On Friday morning, the Professional Referee Organization, which manages officials in the U.S. and Canada in cooperation with the two national federations and the pro leagues, announced that match officials have been locked out “following a rejection by referees of a no strike/no lockout agreement.”
PRO and the Professional Soccer Referees Association have been negotiating a new collective bargaining agreement for months. But with no deal in place, MLS games now will go ahead with “a highly-qualified pool of replacement officials all of whom have officiated at the professional level,” according to PRO.
That replacement pool includes foreigners with FIFA certification now living in the U.S., former MLS refs and minor league officials “who PRO believes are qualified to officiate at the MLS level.” PRO put them through their paces at a training camp last week.
“We have made a substantial proposal to the Professional Soccer Referees Association and believe it is very fair and reasonable,” PRO GM Peter Walton said in a statement. “Our proposal represents a significant increase above current compensation for referees and places them above the average for officials around the world. We are disappointed it has been rejected.”
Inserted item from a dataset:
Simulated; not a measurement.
{"formula": "Y5PtIn4", "space_group": "P4/mmm", "property": "magnetic moments under pressure", "method": {"name": "r²SCAN, from cells of slightly less and more volume with the shape and atoms relaxed, at 0 K", "program": "dft", "known_error": "In our tests of r²SCAN on three strongly magnetic metals, the net moment's fall with pressure was within 12% of the measured one in two of them, but three times too small in YFe₂, and in 29 crystals whose d ln m/d ln V was 1 or more, another meta-GGA found no magnetic order in half, and typically differed by a factor of two in the rest."}, "notes": ["The values leave out spin–orbit coupling."], "caution": "The crystal's structure or ground state is in some doubt; see the notes after the results.", "values": {"log_moment_slope_with_log_volume": -0.06, "hydrostatic_bulk_modulus_GPa": 67.4}, "structure": {"cell": {"a": 3.511, "c": 20.637}, "sites": [["Y", "1a", 0, 0, 0], ["Y", "2g", 0, 0, 0.2086], ["Y", "2g", 0, 0, 0.4181], ["Pt", "1d", 0.5, 0.5, 0.5], ["In", "2h", 0.5, 0.5, 0.1042], ["In", "2h", 0.5, 0.5, 0.3116]], "relaxed_in": "r²SCAN", "starting_structure": "a calculated one from the Alexandria database"}, "ground_state": {"method": "r²SCAN", "program": "dft", "energy_above_hull_meV_per_atom": 48, "magnetic_order": "ferrimagnetic", "kind_of_order_is_decided_in_this_method": false}, "notes_on_the_results": {"notes": ["With 2% less and more volume (steps of 0.02 in ln V), and the shape and atoms relaxed, in the same magnetic order, the pressure changes by +1.40 and −1.29 GPa, which is a bulk modulus of 67.4 GPa. Each 1% of volume changes a by 0.34% and c by 0.32%.", "The integral of the spin density's size, which is 0.11 μB per atom, changes by +0.40% when squeezed and by +0.17% when stretched, so d ln m/d ln V is −0.06. The net moment changes by −0.014 and +0.008 μB per formula unit.", "The remaining notes are on the crystal's structure and ground state.", "The magnetic order is undecided, since the lowest states are too close to rank with confidence. DFT often gives a metal weak moments that the real one lacks, so this one's may not be real."]}, "run_times": {"this_property": ["r²SCAN relaxation in a fixed cell, 5 runs (10 atoms, 392 k-points, spin-polarised): from 17 s (1 step) to 46 s (3 steps) on 16 vCPUs (AMD EPYC), summing to 2.5 min."]}}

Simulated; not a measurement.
{"formula": "Mo2O2(PO4)(P2O7)", "space_group": "P-1", "property": "magnetic ground state among collinear orders", "method": {"name": "r²SCAN+U (U = 2.7 eV on Mo)", "program": "dft", "known_error": "On oxides and halides with a U in our tests, it told rightly whether a magnet has a net moment or is an antiferromagnet in 158 of 184, missed measured ordered moments by 0.3 μB on average, and gave an order to 10 of 11 that really have none. Its competing phases and elements may have used any of our builds. Put on one zero, their energies agreed within 0.13 meV per atom in nine of ten, but about one magnetic run in fifty ended in another state."}, "notes": ["The moments are spins alone, and a site's is that within a sphere whose radius is about 0.4 of its atom's shortest bond. That holds only a third to three quarters of a 4d or 5d ion's spin.", "A label such as Mo2 counts that element's sites, in the structure's order.", "The gap in r²SCAN+U may be too narrow, but a U on Mo or W can also open a gap in a crystal that is really a metal.", "A U can give moments to a compound with one d electron that really has none, as it does the metal SrVO₃, and VO₂, whose ions really pair."], "caution": "Some of these results are doubtful; see the notes after them.", "values": {"magnetic_order": "ferromagnetic", "kind_of_order_is_decided_in_this_method": false, "net_moment_μB_per_formula_unit": 1.0, "magnetisation_T": 0.045, "site_moments_μB": {"Mo2": 0.43, "O11": -0.11}}, "structure": {"cell": {"a": 6.346, "b": 7.489, "c": 11.424, "alpha": 77.24, "beta": 86.49, "gamma": 77.95}, "sites": [["Mo", "2i", 0.1932, 0.2033, 0.1004], ["Mo", "2i", 0.2499, 0.1957, 0.5964], ["P", "2i", 0.1163, 0.4585, 0.321], ["P", "2i", 0.2557, 0.7879, 0.3336], ["P", "2i", 0.2729, 0.947, 0.8863], ["O", "2i", 0.0695, 0.7938, 0.4238], ["O", "2i", 0.1073, 0.8204, 0.8916], ["O", "2i", 0.1113, 0.4622, 0.6487], ["O", "2i", 0.1325, 0.3558, 0.216], ["O", "2i", 0.1762, 0.372, 0.9771], ["O", "2i", 0.2342, 0.1146, 0.7841], ["O", "2i", 0.2501, 0.3314, 0.4232], ["O", "2i", 0.2387, 0.6251, 0.2648], ["O", "2i", 0.2397, 0.967, 0.2412], ["O", "2i", 0.2558, 0.0062, 1.008], ["O", "2i", 0.3293, 0.9747, 0.5855], ["O", "2i", 0.4692, 0.7261, 0.3966], ["O", "2i", 0.4963, 0.8192, 0.8819]], "relaxed_in": "r²SCAN+U (U = 2.7 eV on Mo)", "starting_structure": "a calculated one from the Materials Project"}, "ground_state": {"method": "r²SCAN+U", "program": "dft", "energy_above_hull_meV_per_atom": 3}, "notes_on_the_results": {"notes": ["A second start reached a lower form with another magnetic state, so the kind of order isn't decided.", "The lowest orders that were compared lie within 1 meV per magnetic atom of each other, so in this method the crystal would order only below about 10 K, if at all, unless other pairs of spins couple more strongly.", "Started from a learned potential's guess instead, DFT relaxes the crystal into another form, with space group P-1 and 14.20 Å³ per atom, which is 4 meV per atom lower. That form is antiferromagnetic, with moments of up to 0.42 μB within atomic spheres.", "The magnetic order is undecided, since the lowest states are too close to rank with confidence. One of them has opposed spins and no net moment, and the values are for another.", "This is the lowest state found from 17 collinear starts. The gap depends on the order: in r²SCAN+U and on the same k-points, another state, with opposed spins and no net moment, has a gap that is 0.07 eV wider.", "The electrons with a U may settle in several states, and this is the lowest that a search found in this cell."]}}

The PSRA has filed charges with the U.S. National Labor Relations Board complaining of unfair labor practices, and members reportedly voted 64-1 to authorize a strike. Walton claimed the threat of a strike before this weekend's games forced PRO's hand. The two sides were $440,000 apart on a total compensation package, according to The Washington Post.
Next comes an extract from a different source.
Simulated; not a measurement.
{"title": "On β-ZrF₄(-111), one Zr atom takes 1 TMEDA", "sort": "ligand addition", "process": "A model of a step in thermal atomic layer etching. Materials and reagents are varied systematically, so this pair needn't be a known or workable etch.", "surface": "β-ZrF₄(-111). The reacting atom is one of the top Zr atoms, chosen for its low coordination. It starts with 6 F as neighbours, of which 1 F is terminal.", "notation": "Each energy is that of its equation's right side less the left, so it's negative where energy is released. What isn't in square brackets is a gas. TMEDA is tetramethylethylenediamine.", "series": [{"series": "On fluorides and fluorinated surfaces, a metal atom takes 1 TMEDA", "what_changes": "the surface", "here": "β-ZrF₄(-111)"}, {"series": "On surfaces of ZrF₄, a metal atom takes 1 TMEDA", "what_changes": "the face or the site", "here": "β-ZrF₄(-111)"}, {"series": "On β-ZrF₄(-111), one Zr atom takes 1 of a neutral base", "what_changes": "the ligand", "here": "TMEDA"}], "method": {"slab": "The slab was cut from the crystal, at r²SCAN+rVV10's lattice, as a stoichiometric and nonpolar one whose ending the learned potential PET-MAD chose. Both its sides were relaxed in r²SCAN+rVV10 before its lowest atoms were held. For this record DFT relaxed all but the 40 held atoms of the slab's 135 (Zr₂₇F₁₀₈), in a periodic cell of 12.59 by 15.35 Å at 112° (1.80 nm²) that is 30 Å high.", "dft": "Plane-wave PAW DFT in our DFT code, with a cutoff of 570 eV (around which the plane waves fade out), the Γ point alone, Gaussian smearing of 0.02 eV and a dipole correction. Each gas is one molecule in a box, at the same cutoff. Structures were converged on r²SCAN+rVV10's own forces, to 0.03 eV/Å unless a doubt says otherwise, by our optimiser, in which a learned potential only chooses the next point. Each energy is then a single point with a search for lower electronic states, magnetic ones included. The values in HSE06-D3(BJ), rev-vdW-DF2, RPBE and ωB97M-V are such single points on r²SCAN+rVV10's structures, and not those methods' own minima or saddles. RPBE has no dispersion term, so can put a state that dispersion binds, as it does a large adsorbed molecule, far too high.", "search": "Each changed surface was searched with the potential PET-MAD-S 1.6, learned from r²SCAN without spin, with D3(BJ) added, in 144 to 480 relaxations from random starts, short hot dynamics, ligands placed anew and hops of anions. Only forms in which every ligand is whole and bonded to the reacting atom, and no other metal atom has moved by over 1.6 Å, were counted. Those counts include a deeper search, from new starts and with more moves of anions, for the surface without its Zr atom and 4 F. The vacancy was also searched without the limit on moves, which gained 0.1 eV at most. Molecules' shapes and spins were searched with the learned potential OrbMol-v2. DFT relaxed the lowest one or few of each, and its own lowest is given. A lower form may exist.", "crystal": "The bulk crystal is ZrF₄ in the space group C2/c, relaxed in r²SCAN+rVV10, with a 3×3×4 mesh of k-points."}, "known_errors": ["This sort of step hasn't been checked against measurements on surfaces.", "A search with twice the effort and another seed led DFT to a form of one of the changed surfaces over 0.1 eV lower in 11 of 46 repeated cases (by up to 1.33 eV). Those repeats were made without any deeper search. On halides, slabs with 1.5 to 2.1 times the atoms changed 12 cases' energies by 0.076 eV on average (2.1% of their mean size), and by at most 0.22. VASP, on the same structures and where it found the same total moments, changed 26 cases' energies by 0.035 eV on average (1.3% of their mean size), and by at most 0.18. A finer k-mesh changed 24 cases' energies by 0.007 eV on average (0.2% of their mean size), and by at most 0.08.", "With two or more ligands on the atom, one search alone can miss a far lower form. On matching slabs of Hf and Zr compounds, its summed uptakes agreed within about 0.2 eV for one ligand, but with more they differed by 0.6 to 1.5 eV in 10 of 38 pairs. With a deeper search on both, 10 of 64 pairs still differed by 0.5 to 3.0 eV.", "Molecules and crystals passed our check of the changes between like cases, against measured or tabulated enthalpies, which include the vibrations that these energies lack. r²SCAN+rVV10's mean errors, with their shares of the enthalpies' mean size, were 0.17 eV (5%) for 19 sublimations of halides, 0.10 eV (9%) for 13 gaseous dimers and adducts, 0.31 eV (33%) for 9 gas reactions that each exchange two to four F for Cl (half of it from InF₃ alone) and 0.33 eV (35%) for 4 reactions that form gaseous acetylacetonates. In the first two groups its values mostly lie above the enthalpies. On r²SCAN+rVV10's structures the four shares were 4, 8, 50 and 52% in HSE06-D3(BJ); 11, 10, 39 and 46% in rev-vdW-DF2; 43, 42, 41 and 53% in RPBE; 4, 5, 35 and 24% in ωB97M-V.", "Energies are electronic ones, extrapolated to no smearing, with no zero-point, thermal or entropy terms and no spin–orbit coupling. They hold for this slab and coverage, and the slab's size wasn't varied for this case.", "These are differences between minima. No barrier was calculated, nor any decomposition of the ligands, and each gas is the one written molecule, though some would condense or form larger ones."], "values": [{"quantity": "energy to take up the last ligand", "definition": "[the starting surface] + TMEDA → [the surface with 1 TMEDA on its Zr atom]", "eV": {"r²SCAN+rVV10": -1.81, "HSE06-D3(BJ)": -1.59, "rev-vdW-DF2": -1.45, "RPBE": 0.2, "ωB97M-V": -1.82}, "agreement": "The 4 methods with dispersion agree on the sign, and span 0.37 eV, or 20% of r²SCAN+rVV10's value. RPBE, without dispersion, has the opposite sign to r²SCAN+rVV10."}, {"quantity": "energy for the atom to leave with its ligands", "definition": "[the surface with 1 TMEDA on its Zr atom] → [the surface without its Zr atom and 4 F] + ZrF₄(TMEDA)", "eV": {"r²SCAN+rVV10": 2.51, "HSE06-D3(BJ)": 2.18, "rev-vdW-DF2": 1.72, "RPBE": -0.58, "ωB97M-V": 2.49}, "agreement": "The 4 methods with dispersion agree on the sign, and span 0.79 eV, or 31% of r²SCAN+rVV10's value. RPBE, without dispersion, has the opposite sign to r²SCAN+rVV10."}, {"quantity": "energy for the atom to leave as its plain halide", "definition": "[the starting surface] → [the surface without its Zr atom and 4 F] + ZrF₄", "eV": {"r²SCAN+rVV10": 2.75, "HSE06-D3(BJ)": 2.41, "rev-vdW-DF2": 2.02, "RPBE": 0.52, "ωB97M-V": 2.74}, "agreement": "The 4 methods with dispersion agree on the sign, and span 0.73 eV, or 27% of r²SCAN+rVV10's value. RPBE, without dispersion, has the same sign as r²SCAN+rVV10."}, {"quantity": "energy of the whole removal from this site", "definition": "[the starting surface] + TMEDA → [the surface without its Zr atom and 4 F] + ZrF₄(TMEDA)", "eV": {"r²SCAN+rVV10": 0.7, "HSE06-D3(BJ)": 0.59, "rev-vdW-DF2": 0.26, "RPBE": -0.38, "ωB97M-V": 0.67}, "agreement": "The 4 methods with dispersion agree on the sign, and span 0.44 eV, or 63% of r²SCAN+rVV10's value. RPBE, without dispersion, has the opposite sign to r²SCAN+rVV10."}, {"quantity": "energy of the whole removal from the bulk crystal", "definition": "[one Zr atom's share of the bulk crystal] + TMEDA → ZrF₄(TMEDA)", "eV": {"r²SCAN+rVV10": 0.55, "HSE06-D3(BJ)": 0.46, "rev-vdW-DF2": 0.13, "RPBE": -0.52, "ωB97M-V": 0.55}, "agreement": "The 4 methods with dispersion agree on the sign, and span 0.42 eV, or 76% of r²SCAN+rVV10's value. RPBE, without dispersion, has the opposite sign to r²SCAN+rVV10."}], "states": {"about": "All of these are r²SCAN+rVV10's, unless a key names another method. An atom's number is its place in the cell, and a bonded neighbour is any atom within about 1.3 times the sum of the covalent radii. A slab's gap and edges are those of the whole thin slab at its k-points, surface states and underside included, so they aren't the material's own. Where a molecule has no bound empty level, its LUMO is a state of its box. The dipole is the whole cell's, and is positive where its positive end is on top. Numbers differ from state to state. Positions are those of the reacting atom, its ligands and their bonded neighbours, or of the atoms around a vacancy, with the vacuum along +z.", "each": [{"state": "the starting surface", "formula": "Zr₂₇F₁₀₈", "bonded_neighbours_Å": {"Zr17": "F112 1.88, F49 1.99, F70 2.06, F61 2.09, F73 2.10, F77 2.11"}, "bonds_that_tie_it_to_the_surface_Å": {"Zr17": [1.99, 2.06, 2.09, 2.1, 2.11]}, "bader_charges_e": {"Zr17": 2.89}, "gap_eV": {"r²SCAN+rVV10": 5.53, "HSE06-D3(BJ)": 7.02}, "band_edges_from_the_vacuum_eV": {"r²SCAN+rVV10": {"highest_filled": -10.1, "lowest_empty": -4.57}, "HSE06-D3(BJ)": {"highest_filled": -11.23, "lowest_empty": -4.21}}, "dipole_e_Å": 0.5, "positions_Å": "Zr17 1.14 2.70 14.74; F49 -0.49 1.56 14.67; F61 -0.09 4.36 14.44; F70 2.49 1.14 14.52; F73 2.74 4.02 14.41; F77 0.91 2.79 12.64; F112 1.22 2.90 16.60"}, {"state": "the surface with 1 TMEDA on its Zr atom", "formula": "Zr₂₇C₆H₁₆N₂F₁₀₈", "other_starts_relaxed_by_dft_lie_higher_by_eV": [0.06, 0.13, 0.14], "bonded_neighbours_Å": {"Zr17": "F112 1.93, F49 2.09, F70 2.11, F61 2.17, F77 2.19, F73 2.29, N141 2.54, N136 2.59"}, "bonds_that_tie_it_to_the_surface_Å": {"Zr17": [2.09, 2.11, 2.17, 2.19, 2.29]}, "ligands'_bonds_to_metal_atoms_Å": ["TMEDA: N136–Zr17 2.59, N141–Zr17 2.54"], "rise_from_its_starting_place_Å": 0.27, "bader_charges_e": {"Zr17": 2.82, "N136": -1.05, "N141": -1.07, "sum over the ligands": 0.29}, "gap_eV": {"r²SCAN+rVV10": 3.87, "HSE06-D3(BJ)": 4.94}, "band_edges_from_the_vacuum_eV": {"r²SCAN+rVV10": {"highest_filled": -7.18, "lowest_empty": -3.31}, "HSE06-D3(BJ)": {"highest_filled": -7.87, "lowest_empty": -2.93}}, "dipole_e_Å": 1.79, "positions_Å": "Zr17 1.05 2.64 15.01; F49 -0.75 1.60 14.77; F61 -0.15 4.36 14.44; F70 2.30 1.07 14.34; F73 2.55 4.13 14.12; F77 0.74 2.62 12.84; F112 2.52 2.93 16.22; N136 0.98 0.89 16.92; C137 -0.18 -0.02 16.95; C138 2.20 0.05 16.93; C139 1.01 1.69 18.16; C140 -0.10 2.70 18.18; N141 -0.03 3.67 17.06; C142 -1.40 4.22 16.92; C143 0.87 4.79 17.42; H144 -0.16 -0.65 16.07; H145 -0.14 -0.65 17.85; H146 -1.12 0.54 16.96; H147 2.16 -0.67 16.12; H148 2.26 -0.50 17.88; H149 3.08 0.69 16.84; H150 1.98 2.18 18.23; H151 0.91 1.02 19.02; H152 -0.10 3.25 19.13; H153 -1.07 2.19 18.11; H154 -1.38 5.11 16.29; H155 -2.07 3.48 16.51; H156 -1.76 4.53 17.91; H157 0.41 5.37 18.24; H158 1.84 4.43 17.72; H159 1.00 5.45 16.56"}, {"state": "TMEDA", "formula": "C₆H₁₆N₂", "bader_charges_e": {"N6": -1.03}}, {"state": "the surface without its Zr atom and 4 F", "formula": "Zr₂₆F₁₀₄", "other_starts_relaxed_by_dft_lie_higher_by_eV": [0.15, 0.15, 0.18, 0.33], "bonded_neighbours_Å": {"F58": "Zr11 1.89", "F73": "Zr9 2.07, Zr12 2.27", "F67": "Zr14 1.88", "F107": "Zr10 1.88", "Zr11": "F58 1.89, F71 2.02, F105 2.02, F70 2.05, F44 2.08, F59 2.09", "Zr10": "F107 1.88, F55 2.07, F75 2.08, F56 2.09, F57 2.11, F52 2.13, F110 2.28", "Zr5": "F113 1.87, F95 1.99, F102 2.05, F40 2.07, F38 2.07, F94 2.14", "Zr12": "8 F at 2.07 to 2.27"}, "gap_eV": {"r²SCAN+rVV10": 5.57, "HSE06-D3(BJ)": 7.06}, "dipole_e_Å": 0.59, "positions_Å": "Zr5 -2.68 0.66 13.76; Zr10 4.08 5.87 13.94; Zr11 -1.80 5.21 13.11; Zr12 3.36 3.15 10.77; F58 -1.34 3.99 14.48; F67 3.82 1.12 14.95; F73 1.38 3.25 11.87; F107 3.25 5.22 15.50"}, {"state": "ZrF₄(TMEDA)", "formula": "ZrC₆H₁₆N₂F₄", "bonded_neighbours_Å": {"Zr1": "F2 1.93, F3 1.93, F4 1.96, F5 1.96, N11 2.47, N6 2.47"}, "bader_charges_e": {"Zr1": 2.75, "F2": -0.72, "F3": -0.72, "F4": -0.74, "F5": -0.74, "N6": -1.08, "N11": -1.08}, "homo_lumo_gap_eV": {"r²SCAN+rVV10": 6.24, "HSE06-D3(BJ)": 7.18}, "positions_Å": "Zr1 10.03 7.65 8.73; F2 11.87 7.08 8.95; F3 8.81 6.16 8.72; F4 9.73 8.26 10.57; F5 10.07 7.97 6.79; N6 8.05 9.10 8.50; C7 7.04 8.71 9.50; C8 7.45 8.99 7.16; C9 8.50 10.48 8.77; C10 9.81 10.79 8.07; N11 10.92 9.95 8.57; C12 12.04 9.98 7.62; C13 11.41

"I am deeply saddened by PRO and Major League Soccer’s decision to lock out its officials in advance of the beginning of what could be a historic MLS season," PSRA lead negotiator Steve Taylor said. "PSRA has worked tirelessly to reach an agreement, however we have been met with resistance since the beginning being forced to seek relief from the [NLRB] on charges of bad faith bargaining and management threats against our officials. Those charges remain pending. We were hopeful to continue negotiations and even were seeking the assistance of the Federal Mediation and Conciliation Service (FMCS). It would appear, unfortunately, the league has decided to employ scorched-earth tactics instead."
Walton, a former English Premier League referee, said, “We have high confidence in the qualifications of our replacement officials and can ensure our fans, clubs and players that all games will be officiated at a professional standard that protects the integrity of our matches and the safety of our players.”
MLS has published a list of its opening weekend assignments that includes a bit of information on each replacement official. Several have experience working MLS preseason or NASL games, while four hail from Puerto Rico.
The MLS Players Union, which will be negotiating a new CBA this year, expressed its concern.
"We fully support the PSRA’s efforts to collectively bargain a fair contract," MLSPU executive director Bob Foose told SI.com. "PRO's decision to lock out the referees and use scab replacements presents a serious health and safety issue for our members. We will continue to monitor this situation closely, as it is our sincere hope that cooler heads will prevail, the parties will reach an agreement and PSRA officials will be back on the field as soon as possible." Speaking during a preseason multimedia Q&A with fans and journalists on Tuesday, MLS commissioner Don Garber said, “We have so many things that we're gearing up for with our 2014 season. Nothing is going to stop us from having a strong opening and to continue to grow this league.”